07 December 2009

... the ethics of ambiguity

"Naughty"




"Since we do not succeed in fleeing it, let us therefore try to look truth in the face. Let us try to assume our fundamental ambiguity. It is in the knowledge of the genuine conditions of our life that we must draw our strength to live and our reason for acting"

... Simone de Beauvoir (1908-86)


The great love of de Beauvoir’s life was arguably not Sartre but the American novelist Nelson Algren (1909-81). She would visit him in Chicago, finding his small rundown apartment in the Polish section to be “refreshing, after the heavy odour of the dollars in the big hotels and the elegant restaurants which I found hard to take.” His friend, the photographer Art Shay, took a snapshot of her just after she had emerged from a bath, seen nude from the rear, with her rather elegant upper half and sturdy buttocks and legs. He wrote: “She had taken her bath. It was while she fussed at the sink afterwards that I had the sudden impulse. She knew I took it because she heard the click of my trusty wartime Leica Model F. ‘Naughty man’ she said”.


Buried beside Sartre with his ring
de Beauvoir observed of Sartre that he was “a warm, lively man everywhere, but not in bed”; but of Algren, her “Division Street Dostoievski”, she readily admitted that, at age 39, she had entered into the first sexually fulfilling relationship of her life. Their affair though intermittently intense over some 17 years was fitful. Algren was moody, undisciplined and insecure, and his literary star blazed briefly and then fizzled, while de Beauvoir moved on to enormous success.

The relationship had a nasty aftermath when de Beauvoir wrote about it in her 1954 novel The Mandarins, to Algren’s fury. Until his death in 1981, he was recalling the affair bitterly, although upon de Beauvoir’s death in Paris five years later, she was buried beside Sartre wearing a silver ring that Algren had given her nearly forty years before.




1 comment:

  1. Clancy Sigal04 December, 2016

    De Beauvoir's letters to Algren stop in 1964, long after they both realized that even the most willing hearts could not heal the wound of distance. It didn't help when her novel "The Mandarins" sketched Algren (aka "Lewis Brogan") as sulky and withdrawn--a boor. It was a violent blow to his heart and to his private code. He almost never wrote about his personal friends or the literati; she hardly ever wrote about anything but. He should have seen it coming. But what lover does?

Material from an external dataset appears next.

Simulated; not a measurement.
{"formula": "NaBe2In3F8", "space_group": "P-3m1", "property": "relaxed structure and formation energy", "method": {"name": "r²SCAN", "program": "dft", "known_error": "On oxides and halides in our tests, it missed measured formation enthalpies by 0.07 eV per atom and volumes by 1% on average. Its competing phases and elements may have used any of our builds. Put on one zero, their energies agreed within 0.13 meV per atom in nine of ten, but about one magnetic run in fifty ended in another state."}, "notes": ["A learned potential took the relaxation's first steps, and DFT finished it. No distortion of lower symmetry was looked for, except any that an order of spins or orbitals brings, so the crystal may be unstable against one.", "The hull is built from a list of measured and predicted phases of these elements, in the same method. Most of those were relaxed by a learned potential and then loosely by DFT, which in a few left the potential's cell as it was.", "A label such as In1 counts that element's sites, in the structure's order.", "The formation energy is relative to bcc Na, hcp Be, tetragonal In and F₂ molecules.", "Our list of phases has no other structure of this formula, so none was compared.", "The gap of a halide in r²SCAN is typically 25 to 35% too narrow, by our tests."], "values": {"formation_energy_eV_per_atom": -2.681, "energy_above_hull_meV_per_atom": 63, "cohesive_energy_eV_per_atom": 4.32, "band_gap_eV": 3.26, "gap_is_direct": false, "least_direct_gap_eV": 3.31, "density_g_per_cm3": 4.26, "volume_Å3_per_atom": 14.96, "magnetic_order": "none", "dimensions_of_bonding": 3, "is_polar": false, "nearest_neighbours_Å": {"Be–F": 1.55, "Na–F": 2.36, "In–F": 2.39}, "neighbours": {"Na": "6 F at 2.36 Å [NaF₆ octahedron, angles 84 to 96°]", "Be": "4 F (1 at 1.55 and 3 at 1.57 Å) [BeF₄ tetrahedron]", "In1": "12 F (6 at 2.86 and 6 at 3.30 Å)", "In2": "7 F (1 at 2.39 and 6 at 2.86 Å) [3 more F at 3.31 Å]", "F1": "1 Be at 1.55 Å and 4 In (1 at 2.39 and 3 at 3.30 Å)", "F2": "1 Be at 1.57 Å, 1 Na at 2.36 Å and 3 In at 2.86 Å"}, "shortest_distances_of_other_pairs_Å": {"Be–In": 3.35, "Na–In": 3.6, "Na–Be": 3.87, "In–In": 3.99}, "lowest_mixture_of_other_formulas": [{"formula": "BeF2", "space_group": "P3_121", "share_of_atoms": 0.429, "formation_energy_eV_per_atom": -3.503, "structure_is_from": "the Materials Project"}, {"formula": "NaInF4", "space_group": "P2_1", "share_of_atoms": 0.429, "formation_energy_eV_per_atom": -2.9, "structure_is_from": "our own calculations"}, {"formula": "In", "share_of_atoms": 0.143}], "energy_above_that_mixture_meV_per_atom": 63}, "structure": {"cell": {"a": 5.71, "c": 7.417}, "sites": [["Na", "1a", 0, 0, 0], ["Be", "2d", "1/3", "2/3", 0.2725], ["In", "1b", 0, 0, 0.5], ["In", "2d", "1/3", "2/3", 0.8039], ["F", "2d", "1/3", "2/3", 0.4813], ["F", "6i", 0.184, 0.816, 0.2026]], "relaxed_in": "r²SCAN", "before_relaxation": {"source": "a calculated one, made by putting other elements into a structure from the Materials Project or the Crystallography Open Database and relaxing it with the learned potential PET-OMat", "space_group": "P-3m1", "cell": {"a": 5.832, "c": 7.55}, "sites": [["Na", "1a", 0, 0, 0], ["Be", "2d", "1/3", "2/3", 0.2682], ["In", "1b", 0, 0, 0.5], ["In", "2d", "1/3", "2/3", 0.8005], ["F", "2d", "1/3", "2/3", 0.4755], ["F", "6i", 0.1851, 0.8149, 0.1985]]}}, "notes_on_the_results": {"notes": ["Through its 6 F, Na shares faces with 2 In, edges with 6 In, and corners with 6 Be. Through its 4 F, Be shares edges with 6 In, and corners with 3 Na and 1 In. Through its 12 F, In1 shares faces with 2 Na and 6 In, and edges with 6 Be and 6 In. Through its 7 F, In2 shares faces with 3 In, edges with 3 Na and 3 Be, and corners with 1 Be and 6 In.", "No moments survive from a start with parallel spins.", "The band gap is indirect, from a point near k = (0.31, 0.29, 0.5) to L. The least direct gap lies at L. Here k is in the reciprocal axes of the conventional cell."]}, "run_times": {"relaxation_and_ground_state": ["The learned potential PET-MAD, first guess at the structure, which DFT may not use (14 atoms): 12 s on 4 vCPUs (AMD EPYC).", "r²SCAN single point (14 atoms, 48 k-points, spin-polarised): 8 s on 4 vCPUs (AMD EPYC).", "r²SCAN relaxation (14 atoms, 48 k-points, 7 steps): 7 s on 4 vCPUs (AMD EPYC).", "r²SCAN relaxation (14 atoms, 240 k-points, 2 steps): 6 s on 16 vCPUs (Intel Xeon).", "r²SCAN single point with band energies, 5 runs (14 atoms, 48 k-points): from 5 s (bands at 23 k-points) to 10 s (bands at 19 k-points) on 4 vCPUs, summing to 35 s.", "Together these used 5.7 vCPU-minutes."]}}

    Nelson Algren was the last of a certain kind of man. Simone de Beauvoir was the first of a certain kind of woman. Despite everything, they stayed in love--in my opinion--for the rest of their lives. In 1981, Algren was killed by a fatal heart attack only minutes after exploding with anger at a reporter for asking him personal questions about de Beauvoir. When she died in 1986, she was buried in Montmartre cemetery alongside Sartre--but wearing Nelson Algren's ring.